» **Task set**
• A. According to the text about using square roots on quadratic equations, which expression is x^2+x+1/4 the square of?
• B. Check these statements against the text about square roots and quadratic equations, answering yes or no for each and quoting the words that decide it: (i) Using the square root directly against the equation works for all quadratic equations. (ii) The last equation, from which the two linear equations are derived, is equivalent to the original one. (iii) The method is handy for someone who doesn't remember a formula for solutions of a quadratic equation.

» **Text segment**

□ □ □ □ □ □ □

Can you use square roots to solve all quadratic equations?

1 Answer
Dec 22, 2014

If the question is about using the square root directly against the equation, the answer is definitely NO.

However, with certain transformation of a given equation into a different but equivalent form it is possible. Here is the idea.

Assume, for example, the same equation as analyzed in the previous answer:
#x^2+x=63#

If we could transform it to something like #y^2=b# then the square root of both sides would deliver a solution.
So, let's transform our equation to this form.
Expression #x^2+x# is not a square of anything, but #x^2+x+1/4# is a square of #x+1/2# because
#(x+1/2)^2=x^2+2*x*1/2+1/4=x^2+x+1/4#

Therefore, it is reasonable to transform the original equation into
#(x+1/2)^2-1/4=63# or
#(x+1/2)^2=253/4#
From the last equation, which is absolutely equivalent to the original one, using the operation of the square root, we derive two linear equations:
#x+1/2=sqrt(253)/2# and #x+1/2=-sqrt(253)/2#

So, two solutions are:
#x=(-1+sqrt(253))/2# and #x=(-1-sqrt(253))/2#

The above method is pretty universal and handy if you don't remember a formula for solutions of a quadratic equation. Let me illustrate this with another example.

□ □ □ □ □ □ □

» **Provided records**
{"compound": "rock-salt LaTe", "method": "TM", "D(E) averaged from about 0.4 eV below to about 0.4 eV above EF [states/eV per atom]": 0.620}
{"compound": "Cu₃AgTiTe₄", "space_group": "I222", "method": "HSE06", "average volume per atom [Å³/atom]": 25.4}
{"compound": "PtCu₄", "space_group": "I4/mmm", "system": "(101) surface, 10.8 Å film", "method": "HSE12s", "WF [eV]": 4.55}
{"compound": "HfPtTe₄", "space_group": "P3̄m1", "system": "neutral v_Te center (next to 3 Hf), 24-atom cell, from the pure elements", "method": "r2SCAN+rVV10", "defect formation enthalpy ΔHf [eV]": 3.53}
{"compound": "ordered Ge₀.₃₇₅Si₀.₆₂₅", "space_group": "P4̄m2", "method": "HSE06", "computed largest spacing between adjacent energy levels near the Fermi level [eV]": 1.045, "computed highest occupied to lowest unoccupied eigenvalue gap [eV]": 1.045}
{"compound": "BaMg2Ag4", "space_group": "I4/mmm", "method": "SG4", "D(E) averaged from about 0.4 eV below to about 0.4 eV above EF [states/eV per atom]": 0.393}
{"compound": "MgPt₂Ga", "space_group": "I4/mmm", "system": "Zn_Mg center, 1 in 8", "method": "HSEsol", "D(E) averaged from about 0.4 eV below to about 0.4 eV above EF [states/eV per atom]": 0.188}
{"compound": "Sb₂STe₂", "space_group": "R3̄m", "system": "Cd_Sb center, 1 in 14", "method": "r2SCAN+D3(BJ)", "energy of substitution [eV]": -0.29}
{"compound": "Ti₅ZnGa₂", "space_group": "I4/mmm", "method": "PBEsol", "computed band-gap energy [eV]": 0.00}
{"compound": "Ca₅Pd₄Ag", "space_group": "P4/mmm", "system": "(110) surface, 9.9 Å film", "method": "HSE06", "WF [eV]": 2.94}
{"compound": "SrGe₂P₂", "space_group": "R3̄m", "system": "2D form, 2 layers", "method": "HSE06", "computed band-gap energy [eV]": 0.32}
{"compound": "NbVB", "space_group": "I4/mmm", "system": "neutral Nᵢ center, 30-atom cell", "method": "vdW-DF3-opt1", "D(E) averaged from about 0.4 eV below to about 0.4 eV above EF [states/eV per atom]": 0.414}
{"compound": "Pb5Ge3O11", "space_group": "P3", "method": "r2SCAN", "a [angstrom]": 10.28, "c [angstrom]": 10.73, "experiment": "a = 10.229, c = 10.663 Å (298 K, diffraction)"}
{"compound": "Ca₂IrCuN", "space_group": "P4/mmm", "system": "neutral v_Cu center, 30-atom cell, from the pure elements", "method": "HSE06", "remark": "doubtful: it includes the strain energy of another functional's geometry", "defect formation enthalpy ΔHf [eV]": 0.04}
{"compound": "Y₂PtAl₆Ge₄", "space_group": "R3̄m", "system": "Zn_Ge center (7-fold site), 1 in 16", "method": "BEEF-vdW", "remark": "doubtful: it includes the strain energy of another functional's geometry", "energy of substitution [eV]": 0.81}
{"compound": "AsSeCl", "space_group": "P6₃mc", "method": "r2SCAN+D4", "directional harmonic mean hole mass ⟨1/mh*⟩⁻¹ [m_0]": 0.853}
{"compound": "In2MnTeO8", "space_group": "Cmmm", "method": "r2SCAN+rVV10", "electron effective mass [m_0]": 1.08}
{"compound": "La2AgGa10", "space_group": "C2/m", "system": "In substituting for Ga (site 1 of 4), 1 in 40", "method": "HSE06", "energy of substitution [eV]": 0.31}
{"compound": "BiAs2S4", "space_group": "P1", "system": "Te substituting for As (site 4 of 4), 1 in 8", "method": "r2SCAN", "a [angstrom]": 7.265, "lattice parameter b [angstrom]": 7.537, "c [angstrom]": 8.023, "average nearest-neighbor distance at the 3-coordinate dopant site [angstrom]": 2.696, "relative change in mean atomic volume [%]": 2.519}
{"compound": "Ca₂Ir₃O₈", "space_group": "R3̄m", "system": "Na_Ca center, 1 in 4", "method": "MACE-MPA-0 (machine-learned potential)", "energy of substitution [eV]": 3.00}
{"compound": "NbCo₆Al₅", "space_group": "Cmmm", "method": "SevenNet-l3i5 (machine-learned potential)", "GH [GPa]": 69.22, "Young's modulus E in the Hill approximation [GPa]": 183.5, "ν (Hill average)": 0.325, "longitudinal sound speed in the polycrystalline material [km/s]": 6.375, "polycrystalline transverse sound velocity [km/s]": 3.244, "Debye temperature ΘD from the average sound velocity [K]": 469.7}
{"compound": "Ni2AgIn", "space_group": "P-6m2", "system": "Cu substituting for Ag (site 2 of 3), 1 in 9", "method": "r2SCAN", "D(E) averaged from about 0.4 eV below to about 0.4 eV above EF [states/eV per atom]": 0.905}
{"compound": "Li₃Al₂GaS₆", "space_group": "Cm", "method": "LDA", "remark": "doubtful", "directional harmonic mean hole mass ⟨1/mh*⟩⁻¹ [m_0]": 0.595}
{"compound": "NiFe₂Se₄", "system": "film with its surfaces parallel to the (001) planes, about 10 Å thick, with S for the outermost Se", "method": "PBEsol", "total magnetic moment per atom [μB/atom]": 0.46}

□ □ □ □ □ □ □

» **Activity answers**
• A. x+1/2

• B.
(i) No: "If the question is about using the square root directly against the equation, the answer is definitely NO."
(ii) Yes: "From the last equation, which is absolutely equivalent to the original one"
(iii) Yes: "handy if you don't remember a formula for solutions of a quadratic equation"